* WORK INSTRUCTIONS
According to the forum post about announcing an engagement to parents, in which month does its writer expect to graduate with a degree?

* EXTRACT PROVIDED

(Closed) Parents think I’m too young to get engaged…how to announce engagement to them?

posted 11 years ago in Family
Post # 17
Member
602 posts
Busy bee
  • Wedding: July 2013

@MrsNerd: Your relationship sounds so much like the one I’m in now. We knew immediately that we want to get married. It was actually when we met for the first time in person. My parents are so hesitant and every time I talk about it they look at me and tell me we should wait a year. I guess they don’t understand that I certainly do not, under any circumstance feel 19 (my age.) I will be graduating with my batchelors degree in May and for years have always been called an “old soul” I act like I’m 30, not 19. I’m terrified that I’ll end up with a lecture, instead of a congratulations, but your advice was great. I definitely won’t back down if that occurs!

* RECORDED INFORMATION

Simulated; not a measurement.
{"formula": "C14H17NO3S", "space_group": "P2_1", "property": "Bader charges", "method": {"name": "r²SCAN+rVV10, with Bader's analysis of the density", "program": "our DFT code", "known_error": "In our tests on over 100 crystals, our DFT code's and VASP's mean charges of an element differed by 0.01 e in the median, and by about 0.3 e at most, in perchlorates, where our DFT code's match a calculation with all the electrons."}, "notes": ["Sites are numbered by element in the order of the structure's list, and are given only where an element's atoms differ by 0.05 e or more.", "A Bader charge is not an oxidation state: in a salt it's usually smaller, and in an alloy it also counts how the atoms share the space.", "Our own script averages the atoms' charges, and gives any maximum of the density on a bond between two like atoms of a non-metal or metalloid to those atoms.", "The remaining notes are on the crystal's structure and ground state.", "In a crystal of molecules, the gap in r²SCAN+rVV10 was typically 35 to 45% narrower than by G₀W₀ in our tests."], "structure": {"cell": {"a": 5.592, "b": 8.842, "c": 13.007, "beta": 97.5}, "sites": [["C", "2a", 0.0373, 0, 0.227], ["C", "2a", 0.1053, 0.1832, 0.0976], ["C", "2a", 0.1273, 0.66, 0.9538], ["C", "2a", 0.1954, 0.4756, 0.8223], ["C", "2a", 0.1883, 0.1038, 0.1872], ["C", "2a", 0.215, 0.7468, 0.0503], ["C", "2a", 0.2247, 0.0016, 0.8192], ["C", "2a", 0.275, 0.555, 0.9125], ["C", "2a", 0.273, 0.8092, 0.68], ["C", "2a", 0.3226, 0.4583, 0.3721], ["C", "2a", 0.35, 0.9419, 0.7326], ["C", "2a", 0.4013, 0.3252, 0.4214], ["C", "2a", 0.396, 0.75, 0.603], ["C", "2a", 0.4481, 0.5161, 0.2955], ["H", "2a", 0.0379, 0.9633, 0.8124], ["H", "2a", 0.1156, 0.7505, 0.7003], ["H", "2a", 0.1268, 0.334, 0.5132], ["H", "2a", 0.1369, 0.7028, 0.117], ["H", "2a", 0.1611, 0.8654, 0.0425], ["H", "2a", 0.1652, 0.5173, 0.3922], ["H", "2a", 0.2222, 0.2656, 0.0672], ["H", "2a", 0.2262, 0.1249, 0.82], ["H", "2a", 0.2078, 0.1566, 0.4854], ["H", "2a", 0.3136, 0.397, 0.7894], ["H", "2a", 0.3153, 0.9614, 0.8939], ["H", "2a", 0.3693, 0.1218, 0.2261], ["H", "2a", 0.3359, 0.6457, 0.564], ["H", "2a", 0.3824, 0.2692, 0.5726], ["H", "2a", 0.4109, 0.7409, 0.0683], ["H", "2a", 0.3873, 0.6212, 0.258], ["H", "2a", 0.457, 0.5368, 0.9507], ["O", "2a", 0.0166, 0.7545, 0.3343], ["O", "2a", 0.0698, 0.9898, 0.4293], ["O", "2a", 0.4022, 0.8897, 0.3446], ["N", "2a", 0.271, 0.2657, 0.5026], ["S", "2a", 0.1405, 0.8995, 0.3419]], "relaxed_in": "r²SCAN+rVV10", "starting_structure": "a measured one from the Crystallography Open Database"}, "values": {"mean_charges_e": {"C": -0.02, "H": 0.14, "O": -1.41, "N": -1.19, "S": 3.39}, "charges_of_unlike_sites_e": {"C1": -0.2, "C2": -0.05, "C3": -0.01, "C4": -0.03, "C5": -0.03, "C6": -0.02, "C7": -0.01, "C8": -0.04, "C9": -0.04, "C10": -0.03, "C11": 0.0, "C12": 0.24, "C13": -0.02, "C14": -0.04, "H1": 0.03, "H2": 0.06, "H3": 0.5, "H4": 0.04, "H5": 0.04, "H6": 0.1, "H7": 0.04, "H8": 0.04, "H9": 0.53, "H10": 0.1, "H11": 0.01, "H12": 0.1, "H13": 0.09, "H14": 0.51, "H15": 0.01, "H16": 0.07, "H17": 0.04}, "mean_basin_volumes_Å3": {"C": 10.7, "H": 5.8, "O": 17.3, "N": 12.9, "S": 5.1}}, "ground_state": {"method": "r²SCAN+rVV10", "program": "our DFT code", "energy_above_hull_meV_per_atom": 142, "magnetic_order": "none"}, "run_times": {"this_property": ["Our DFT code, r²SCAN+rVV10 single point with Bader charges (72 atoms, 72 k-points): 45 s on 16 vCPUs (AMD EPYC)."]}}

* RESPONSE AREA
May